Aim of the task
Reproduce precisely the lines between the start of the data below and the line with "Simulated; not a measurement.", both included.

Recorded information
________

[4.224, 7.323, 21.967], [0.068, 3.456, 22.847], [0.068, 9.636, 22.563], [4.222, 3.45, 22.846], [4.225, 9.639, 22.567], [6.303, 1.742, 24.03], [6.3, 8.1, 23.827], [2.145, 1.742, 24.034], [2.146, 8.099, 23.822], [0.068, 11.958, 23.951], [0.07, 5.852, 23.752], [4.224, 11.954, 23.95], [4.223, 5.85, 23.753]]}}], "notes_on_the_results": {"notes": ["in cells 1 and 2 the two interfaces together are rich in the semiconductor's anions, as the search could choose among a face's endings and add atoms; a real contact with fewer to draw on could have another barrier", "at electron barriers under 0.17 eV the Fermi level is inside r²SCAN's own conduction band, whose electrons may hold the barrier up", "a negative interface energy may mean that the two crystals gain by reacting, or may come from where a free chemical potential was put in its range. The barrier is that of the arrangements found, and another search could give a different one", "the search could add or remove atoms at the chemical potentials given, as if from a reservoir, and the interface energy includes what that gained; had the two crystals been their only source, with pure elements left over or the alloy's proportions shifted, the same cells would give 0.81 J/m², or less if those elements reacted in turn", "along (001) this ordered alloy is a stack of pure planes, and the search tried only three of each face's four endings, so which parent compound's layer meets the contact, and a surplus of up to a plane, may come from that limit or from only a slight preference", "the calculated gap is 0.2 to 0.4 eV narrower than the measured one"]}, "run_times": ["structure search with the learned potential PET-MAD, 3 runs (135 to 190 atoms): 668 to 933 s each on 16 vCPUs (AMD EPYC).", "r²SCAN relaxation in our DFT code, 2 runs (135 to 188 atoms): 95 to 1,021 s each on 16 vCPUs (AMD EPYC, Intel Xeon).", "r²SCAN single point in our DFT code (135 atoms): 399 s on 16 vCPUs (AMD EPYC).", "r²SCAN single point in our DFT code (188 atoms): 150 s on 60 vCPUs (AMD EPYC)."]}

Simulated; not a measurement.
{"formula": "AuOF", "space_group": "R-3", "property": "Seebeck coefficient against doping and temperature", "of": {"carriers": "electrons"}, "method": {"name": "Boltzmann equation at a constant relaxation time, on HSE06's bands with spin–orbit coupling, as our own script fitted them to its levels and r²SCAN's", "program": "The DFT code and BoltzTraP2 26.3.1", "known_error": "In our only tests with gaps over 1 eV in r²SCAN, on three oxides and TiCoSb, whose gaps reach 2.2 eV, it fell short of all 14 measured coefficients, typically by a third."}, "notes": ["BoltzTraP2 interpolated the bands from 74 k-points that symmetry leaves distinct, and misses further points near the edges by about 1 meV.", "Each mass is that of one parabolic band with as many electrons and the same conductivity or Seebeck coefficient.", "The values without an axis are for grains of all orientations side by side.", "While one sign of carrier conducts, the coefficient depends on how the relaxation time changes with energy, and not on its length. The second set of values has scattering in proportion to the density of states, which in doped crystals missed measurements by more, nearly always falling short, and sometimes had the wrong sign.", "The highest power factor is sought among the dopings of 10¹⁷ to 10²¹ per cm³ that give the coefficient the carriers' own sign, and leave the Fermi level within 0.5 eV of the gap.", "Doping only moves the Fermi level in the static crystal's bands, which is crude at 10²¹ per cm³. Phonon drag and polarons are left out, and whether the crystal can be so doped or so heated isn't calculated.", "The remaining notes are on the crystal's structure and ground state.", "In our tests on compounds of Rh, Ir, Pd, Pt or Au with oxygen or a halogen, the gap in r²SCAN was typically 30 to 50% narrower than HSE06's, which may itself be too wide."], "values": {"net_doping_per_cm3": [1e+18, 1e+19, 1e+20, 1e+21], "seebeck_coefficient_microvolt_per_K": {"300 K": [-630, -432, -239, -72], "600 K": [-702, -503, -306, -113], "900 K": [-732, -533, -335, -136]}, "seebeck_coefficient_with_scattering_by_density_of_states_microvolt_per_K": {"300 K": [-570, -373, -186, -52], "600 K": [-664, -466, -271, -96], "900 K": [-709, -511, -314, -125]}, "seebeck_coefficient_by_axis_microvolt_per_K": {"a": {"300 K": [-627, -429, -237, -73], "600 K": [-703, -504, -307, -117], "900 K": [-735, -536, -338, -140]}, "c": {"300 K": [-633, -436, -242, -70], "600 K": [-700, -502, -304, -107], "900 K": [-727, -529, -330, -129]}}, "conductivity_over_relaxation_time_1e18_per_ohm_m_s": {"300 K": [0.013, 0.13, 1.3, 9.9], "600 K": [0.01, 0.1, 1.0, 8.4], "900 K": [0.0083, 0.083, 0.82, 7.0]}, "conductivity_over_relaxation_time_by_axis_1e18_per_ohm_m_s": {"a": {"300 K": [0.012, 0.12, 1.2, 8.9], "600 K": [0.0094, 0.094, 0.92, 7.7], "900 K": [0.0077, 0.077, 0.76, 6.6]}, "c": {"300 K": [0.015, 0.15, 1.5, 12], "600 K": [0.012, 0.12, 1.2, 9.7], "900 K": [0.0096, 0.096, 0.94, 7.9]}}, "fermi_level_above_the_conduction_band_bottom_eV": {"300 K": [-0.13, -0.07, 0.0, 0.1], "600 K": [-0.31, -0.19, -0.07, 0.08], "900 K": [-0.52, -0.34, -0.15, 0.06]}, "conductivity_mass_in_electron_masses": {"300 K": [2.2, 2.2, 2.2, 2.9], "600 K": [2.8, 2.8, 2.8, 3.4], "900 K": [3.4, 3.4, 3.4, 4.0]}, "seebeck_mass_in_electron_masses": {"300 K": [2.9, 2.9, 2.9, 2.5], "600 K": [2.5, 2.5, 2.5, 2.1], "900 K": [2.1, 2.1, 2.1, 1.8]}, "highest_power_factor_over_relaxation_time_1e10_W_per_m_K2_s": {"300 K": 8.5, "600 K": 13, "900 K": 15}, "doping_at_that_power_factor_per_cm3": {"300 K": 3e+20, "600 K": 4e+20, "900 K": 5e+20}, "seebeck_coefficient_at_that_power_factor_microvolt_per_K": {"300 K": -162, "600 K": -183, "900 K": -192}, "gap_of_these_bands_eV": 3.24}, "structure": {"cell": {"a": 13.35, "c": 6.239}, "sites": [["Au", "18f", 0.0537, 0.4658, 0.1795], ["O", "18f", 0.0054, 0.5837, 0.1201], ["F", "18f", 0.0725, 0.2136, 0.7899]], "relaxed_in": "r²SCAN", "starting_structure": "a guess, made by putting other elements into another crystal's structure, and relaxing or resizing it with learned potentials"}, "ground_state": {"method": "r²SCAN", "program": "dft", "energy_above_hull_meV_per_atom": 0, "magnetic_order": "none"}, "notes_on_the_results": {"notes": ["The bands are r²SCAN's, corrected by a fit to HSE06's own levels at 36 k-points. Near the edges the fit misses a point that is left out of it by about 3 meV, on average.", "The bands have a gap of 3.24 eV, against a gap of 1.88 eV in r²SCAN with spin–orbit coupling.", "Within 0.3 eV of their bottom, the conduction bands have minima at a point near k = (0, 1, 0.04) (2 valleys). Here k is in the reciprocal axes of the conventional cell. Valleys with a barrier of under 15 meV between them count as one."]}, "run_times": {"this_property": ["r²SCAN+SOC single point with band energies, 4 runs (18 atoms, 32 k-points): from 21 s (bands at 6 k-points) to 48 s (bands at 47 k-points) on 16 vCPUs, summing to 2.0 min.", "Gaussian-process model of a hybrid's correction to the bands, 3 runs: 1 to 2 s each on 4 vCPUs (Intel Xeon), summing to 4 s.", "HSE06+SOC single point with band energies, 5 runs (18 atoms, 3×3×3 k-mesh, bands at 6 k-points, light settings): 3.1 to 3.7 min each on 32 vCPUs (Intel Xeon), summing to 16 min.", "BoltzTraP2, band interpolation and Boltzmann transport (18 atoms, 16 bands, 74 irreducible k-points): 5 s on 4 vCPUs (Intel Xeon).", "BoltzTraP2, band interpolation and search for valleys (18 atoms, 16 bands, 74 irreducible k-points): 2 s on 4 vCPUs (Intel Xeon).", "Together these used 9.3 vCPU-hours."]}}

________

Expected answer
[4.224, 7.323, 21.967], [0.068, 3.456, 22.847], [0.068, 9.636, 22.563], [4.222, 3.45, 22.846], [4.225, 9.639, 22.567], [6.303, 1.742, 24.03], [6.3, 8.1, 23.827], [2.145, 1.742, 24.034], [2.146, 8.099, 23.822], [0.068, 11.958, 23.951], [0.07, 5.852, 23.752], [4.224, 11.954, 23.95], [4.223, 5.85, 23.753]]}}], "notes_on_the_results": {"notes": ["in cells 1 and 2 the two interfaces together are rich in the semiconductor's anions, as the search could choose among a face's endings and add atoms; a real contact with fewer to draw on could have another barrier", "at electron barriers under 0.17 eV the Fermi level is inside r²SCAN's own conduction band, whose electrons may hold the barrier up", "a negative interface energy may mean that the two crystals gain by reacting, or may come from where a free chemical potential was put in its range. The barrier is that of the arrangements found, and another search could give a different one", "the search could add or remove atoms at the chemical potentials given, as if from a reservoir, and the interface energy includes what that gained; had the two crystals been their only source, with pure elements left over or the alloy's proportions shifted, the same cells would give 0.81 J/m², or less if those elements reacted in turn", "along (001) this ordered alloy is a stack of pure planes, and the search tried only three of each face's four endings, so which parent compound's layer meets the contact, and a surplus of up to a plane, may come from that limit or from only a slight preference", "the calculated gap is 0.2 to 0.4 eV narrower than the measured one"]}, "run_times": ["structure search with the learned potential PET-MAD, 3 runs (135 to 190 atoms): 668 to 933 s each on 16 vCPUs (AMD EPYC).", "r²SCAN relaxation in our DFT code, 2 runs (135 to 188 atoms): 95 to 1,021 s each on 16 vCPUs (AMD EPYC, Intel Xeon).", "r²SCAN single point in our DFT code (135 atoms): 399 s on 16 vCPUs (AMD EPYC).", "r²SCAN single point in our DFT code (188 atoms): 150 s on 60 vCPUs (AMD EPYC)."]}

Simulated; not a measurement.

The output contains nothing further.